Nathan Tyler Estock (firstname.lastname@example.org) is a J.D. candidate at the George Washington University Law School and Senior Managing Editor of the Public Contract Law Journal. He would like to thank Mark Nackman for his support and feedback.
Two friends walk through the local shopping mall and notice a store advertising a promotional lottery game with a $1 million grand prize. Feeling lucky, the pair decides to enter the raffle. They fill out a single lottery ticket with required personal information, writing “Zoe Jenkins and Sharon Berger” in the name section. A few weeks later, Zoe reads in the newspaper that she won the lottery and immediately attempts to call Sharon.

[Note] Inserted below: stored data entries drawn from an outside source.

| compound | symmetry | system | observed | functional | result |
|---|---|---|---|---|---|
| rock-salt ZrC | Fm-3m, No. 225 | Ta incorporated on the Zr sublattice, 25% Ta | - | PBEsol | unit cell dimension a 4.606 Å; average distance from the dopant site to its 6 nearest neighbors 2.303 Å; relative change in volume per atom -4.140 % |
| ordered Mg0.25Zn0.75O | Amm2, No. 38 | Fe incorporated on the Zn sublattice (site 2 of 2), 1 in 12 | - | PBE | unit cell dimension a 3.299 Å; b lattice parameter 7.917 Å; c-axis length 7.916 Å; average distance from the dopant site to its 4 nearest neighbors 2.010 Å; relative change in volume per atom 0.162 % |
| NbMo3S8 | Imm2, No. 44 | N incorporated on the S sublattice (site 4 of 4), 3.12% N | - | PBE+D3(BJ) | unit cell dimension a 3.186 Å; b lattice parameter 23.90 Å; c-axis length 5.521 Å; average distance from the dopant site to its 3 nearest neighbors 2.002 Å; relative change in volume per atom -0.173 % |
| TaW2Mo2N5 | P-6m2, No. 187 | - | - | PBE | unit cell dimension a 2.891 Å; c-axis length 14.38 Å |
| SrZrNb2O8 | C2, No. 5 | - | - | PBE | unit cell dimension a 7.140 Å; b lattice parameter 11.20 Å; c-axis length 5.120 Å |
| Ni2SbTe2 | P6_3/mmc, No. 194 | - | a = 3.909, c = 15.682 Å (diffraction) | rev-vdW-DF2 | unit cell dimension a 3.920 Å; c-axis length 15.68 Å |
| ScBS3 | I-4m2, No. 119 | - | - | PBEsol | unit cell dimension a 3.401 Å; c-axis length 14.65 Å |
| LiSnCl3 | R3c, No. 161 | - | - | PBE | unit cell dimension a 7.010 Å; c-axis length 18.46 Å |
| In3Ga2AsSb4 | R3m, No. 160 | Pb incorporated on the In sublattice (site 1 of 3), 16.7% Pb | - | PBEsol | unit cell dimension a 4.450 Å; c-axis length 55.26 Å; average distance from the dopant site to its 4 nearest neighbors 2.953 Å; relative change in volume per atom 1.781 % |
| NbMoS3Se | P3m1 | P substituting for S (site 1 of 3), 1 in 12 | - | r²SCAN+D3(BJ) | unit cell dimension a 3.295 Å; c-axis length 12.27 Å; average distance from the dopant site to its 3 nearest neighbors 2.423 Å; relative change in volume per atom -0.351 % |
| TiAg3 | Pm-3m, No. 221 | - | - | PBEsol | unit cell dimension a 4.080 Å; mass per unit volume 9.079 g/cm^3; mean nearest-neighbour distance 2.885 Å; minimum distance between any two atoms 2.885 Å |
| Li3Al2GaO6 | P31m, No. 157 | - | - | PBE | unit cell dimension a 5.359 Å; c-axis length 5.107 Å; mass per unit volume 3.145 g/cm^3; mean nearest-neighbour distance 1.796 Å; minimum distance between any two atoms 1.694 Å |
Simulation summary

[DSH] B1 Be2 F1 O3 (No. 167), H_O defect, 1 in 18 (remark: doubtful): computed widest gap in the density of states around EF = 4.666 eV
[B1WC] InGa4Al3P8 (P-4m2), neutral In-on-Al antisite (site 2 of 2), 32-atom cell: computed widest gap in the density of states around EF = 2.201 eV, computed electronic gap between occupied and empty levels = 2.201 eV
[r²SCAN] TiRu3Al2 (Cmmm): formation enthalpy = -0.80 eV/atom
[PBEsol] As2 La1 Ni1 (No. 129), (100) face, 4.0 Å film: γ_surf = 0.93 J/m^2
[r²SCAN+rVV10] Cr1 F6 Na1 (No. 225), (001) face, 8.1 Å film: largest local spin magnetic moment μ_spin = 0.876 Bohr magnetons
[r²SCAN+rVV10] BaNi3P2 (C2/m), (100) surface, 19.8 Å film: mean density of states in a window of roughly ±0.2 eV centred on EF = 0.683 states/eV per atom
[HSE06] Li1 Se2 Tl1 Zn1 (No. 156), S_Se defect (next to 1 Li and 3 Zn), 1 in 12: computed widest gap in the density of states around EF = 1.448 eV, computed electronic gap between occupied and empty levels = 1.448 eV
[r²SCAN] Au4 Mg3 Y2 (No. 164), (0001) face, 9.5 Å film: mean density of states in a window of roughly ±0.2 eV centred on EF = 0.529 states/eV per atom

Q: What does MACE-MPA-0 (machine-learned potential) give for substitutional tantalum on the tin site (Ta(Sn)) in tetragonal MnSn2 [I4/mcm] (1 in 16)?
A: The substitution energy E_sub is 0.7 eV.

Q: What does PET-OMAD-S (machine-learned potential) give for Y substituting for Hf (4-fold site) in Hf6PdAs2 [P31m] (1 in 18)?
A: The substitution energy E_sub is 0.5 eV.

Q: What does HSE06 hybrid DFT give for substitutional arsenic on the phosphorus site (As(P)) (6-fold site) in hexagonal MgFe6P4 [P-6m2] (1 in 12) (remark: doubtful: it includes the strain energy of another functional's geometry)?
A: The substitution energy E_sub is 1.0 eV.

Q: What does r2SCAN meta-GGA give for substitutional zinc on the magnesium site (Zn(Mg)) (site 5 of 5) in monoclinic Mg5In [C2] (1 in 50)?
A: The substitution energy E_sub is 0.2 eV.

Q: What does r2SCAN meta-GGA give for Nb substituting for Pd in PdSe2 [Pa-3] (1 in 8) (remark: doubtful)?
A: The substitution energy E_sub is -0.7 eV.

Q: What does rVV10 give for substitutional phosphorus on the sulfur site (P(S)) (site 1 of 2) in monoclinic ordered PtS0.5SeTe0.5 [Cm] (1 in 6)?
A: The substitution energy E_sub is 0.4 eV.

Q: What does MACE-MPA-0 (machine-learned potential) give for Hg substituting for Sb in Sn2InSbTe5 [P21] (1 in 4) (remark: doubtful: it includes the strain energy of another functional's geometry)?
A: The substitution energy E_sub is 0.4 eV.

Task: estimate the r²SCAN+rVV10 result for substitutional lithium on the tin site (Li(Sn)) in trigonal SnB2O3F2 [P31m] (1 in 8).
Answer: substitution energy E_sub 0.0 eV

Despite considerable effort, Zoe cannot reach her. Surprisingly, Zoe learns that Sharon recently fell in love while traveling abroad and never plans on returning home. Without any conceivable way of contacting Sharon, Zoe decides to accept the award for herself. Excited about her new wealth, Zoe visits the store to receive her $1 million prize. However, the store rescinds the award because the lottery ticket includes both Zoe’s and Sharon’s names — the store refuses to award the winnings to Zoe because she lost contact with Sharon.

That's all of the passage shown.